What you need to do →
- a) From the article on houses as an investment, list everything that the paragraph beginning "Further, when you consider" says happened at the home.
- b) Using the article on houses as an investment, answer these with the same marks:
(i) How many articles on poor investments are in the series?
(ii) What price did the parents pay for the house?
(iii) Which two years of median home price data do the figures match?

Text block →
-- Opening Marker --

What follows is the second of seven to-the-point articles highlighting poor investments you should avoid.

2 of 7: Your House/Residential Real Estate

Your house is today’s loser.

Your parents bought the house they live in, in the Year of our Lord, 1953 for the grand sum of $18,080. They sold it year before last for $271,768. Wow, mom and dad did good … didn’t they … well, didn’t they!?!

Well, relative to other home owners, they did just fine because these figures perfectly match 1953 and 2017 median home price data.[1]

Further, when you consider that they raised you here and held great bar-b-que’s in the back yard every summer, the place was, as Mastercard has put it, priceless. This was home. That’s where you used to shoot hoops with dad. There is where little Bosco showed up on the porch with no collar.

-- Closing Marker --

Source material →
-- Opening Marker --

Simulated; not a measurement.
{"formula": "CaVF6", "space_group": "C2/m", "property": "a calculation that gave no result", "of": {"calculation": "magnetocrystalline anisotropy", "settings": {"functional": "r2SCAN", "self-consistent": false}}, "method": {"name": "magnetocrystalline anisotropy, for the crystal as relaxed in r²SCAN+U (U = 1 eV on V)", "program": "dft"}, "notes": ["The remaining notes are on the crystal's structure and ground state.", "In our tests on five chlorides and bromides, the gap in r²SCAN with a U was up to 1.5 eV too narrow. We have tested no fluoride, whose gap may be several eV too narrow.", "r²SCAN+U can choose the wrong magnetic order, or give one to a crystal that really has none.", "A U can give moments to a compound with one d electron that really has none, as it does the metal SrVO₃, and VO₂, whose ions really pair."], "caution": "The crystal's structure or ground state is in some doubt; see the notes after the results.", "structure": {"cell": {"a": 9.692, "b": 5.831, "c": 5.559, "beta": 125.15}, "sites": [["Ca", "2a", 0, 0, 0], ["V", "2d", 0, 0.5, 0.5], ["F", "4i", 0.2748, 0, 0.3705], ["F", "8j", 0.0464, 0.274, 0.767]], "relaxed_in": "r²SCAN+U (U = 1 eV on V)", "starting_structure": "a calculated one from the Open Quantum Materials Database"}, "ground_state": {"method": "r²SCAN+U", "program": "dft", "energy_above_hull_meV_per_atom": 0, "magnetic_order": "ferromagnetic", "kind_of_order_is_decided_in_this_method": false}, "notes_on_the_results": {"notes": ["The anisotropy is not settled, since second variation couldn't be solved, and self-consistent runs alone aren't made for an order of so low a symmetry. The finest k-mesh has 125 points, with a smearing of 0.05 eV.", "The remaining notes are on the crystal's structure and ground state.", "The crystal's relaxation moved far from the starting structure.", "The magnetic order is undecided, since the lowest states are too close to rank with confidence.", "The gap depends on the order: in r²SCAN+U and on the same k-points, another state, with opposed spins and no net moment, has a gap that is 0.06 eV wider."]}, "run_times": {"this_calculation": ["r²SCAN single point with force-theorem magnetic anisotropy, stopped by an error (8 atoms, 4×4×4 k-mesh, spin-polarised): 11 s on 16 vCPUs (Intel Xeon).", "r²SCAN single point, 2 runs (8 atoms, spin-polarised): 13 s (4×4×4 k-mesh) and 17 s (5×5×5 k-mesh) on 4 vCPUs.", "pymatgen, Ewald sums of magnetic dipoles: 1 s on 4 vCPUs (AMD EPYC).", "Together these used 5.0 vCPU-minutes."]}}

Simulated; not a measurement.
{"formula": "HfTiCu3", "space_group": "P4/nmm", "property": "magnetic ground state among collinear orders", "method": {"name": "r²SCAN", "program": "dft", "known_error": "On metals with no moment on V to Ni or in an f shell in our tests, it told rightly whether a magnet has a net moment or is an antiferromagnet in 4 of 7, gave moments to 7 of 18 that have no magnetic order, and made weak magnets' moments several times too large. Its competing phases and elements may have used any of our builds. Put on one zero, their energies agreed within 0.13 meV per atom in nine of ten, but about one magnetic run in fifty ended in another state."}, "notes": ["The moments are spins alone, and a site's is that within a sphere whose radius is about 0.4 of its atom's shortest bond.", "The values with spin–orbit coupling rest on a further run, with no atom moved and the spins started along c. All the others leave it out."], "caution": "Some of these results are doubtful; see the notes after them.", "structure": {"origin_choice": 2, "cell": {"a": 3.197, "c": 14.257}, "sites": [["Hf", "2c", 0.25, 0.25, 0.1506], ["Ti", "2c", 0.25, 0.25, 0.5583], ["Cu", "2c", 0.25, 0.25, 0.3437], ["Cu", "2c", 0.25, 0.25, 0.743], ["Cu", "2c", 0.25, 0.25, 0.9584]], "relaxed_in": "r²SCAN", "starting_structure": "a calculated one, made by putting other elements into a structure from the Materials Project or the Crystallography Open Database and relaxing it with the learned potential PET-OMat"}, "values": {"magnetic_order": "antiferromagnetic", "kind_of_order_is_decided_in_this_method": false, "net_moment_μB_per_formula_unit": 0.0, "site_moments_μB": {"Hf": [0.16, -0.16]}, "with_spin_orbit": {"sizes_of_spin_moments_μB": {"Hf": 0.16}}, "without_it_on_the_same_k_points": {"sizes_of_spin_moments_μB": {"Hf": 0.16}}, "list_of_orders": [{"order": "the ground state's order (spins opposed in all of the Hf–Hf pairs at 4.85 Å and all at 10.22 Å)", "energy_meV_per_magnetic_atom": -1.7}, {"order": "spins opposed in all of the Hf–Hf pairs at 4.85 Å and none at 10.22 Å", "energy_meV_per_magnetic_atom": -1.6}, {"order": "parallel spins (0.1 μB on Hf)", "energy_meV_per_magnetic_atom": 0}, {"order": "no moments", "energy_meV_per_magnetic_atom": 11.5}]}, "ground_state": {"method": "r²SCAN", "program": "dft", "energy_above_hull_meV_per_atom": 34}, "notes_on_the_results": {"notes": ["By their coarse meshes of k-points, the list's energies can be several meV off.", "The magnetic order is undecided, since the lowest states are too close to rank with confidence. The values are for one of them. Spins are parallel out to 4.52 Å, and opposed in all of the Hf–Hf pairs at 4.85 Å and in none at 6.39 Å. The spins form alternating (001) layers, 4.3 to 10.0 Å apart. Only some starts reach its moments, and DFT often gives such a metal moments that the real one lacks, so this one's may not be real.", "This is the lowest state found from eight collinear starts. The list's distances and energies, per Hf, are from rougher runs with fewer k-points, on the structure relaxed from parallel spins. With the full k-points, and relaxed only where that promised a gain, this state lies 0.8 meV per Hf below parallel spins. Relaxing this order promised next to no gain, so its structure is the one to which the parallel start relaxed."]}}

-- Closing Marker --

Answer list →
- a)
- Your parents raised you there.
- They held great bar-b-que's in the back yard every summer.
- You used to shoot hoops with dad.
- Little Bosco showed up on the porch with no collar.

- b)
(i) Seven
(ii) $18,080
(iii) 1953 and 2017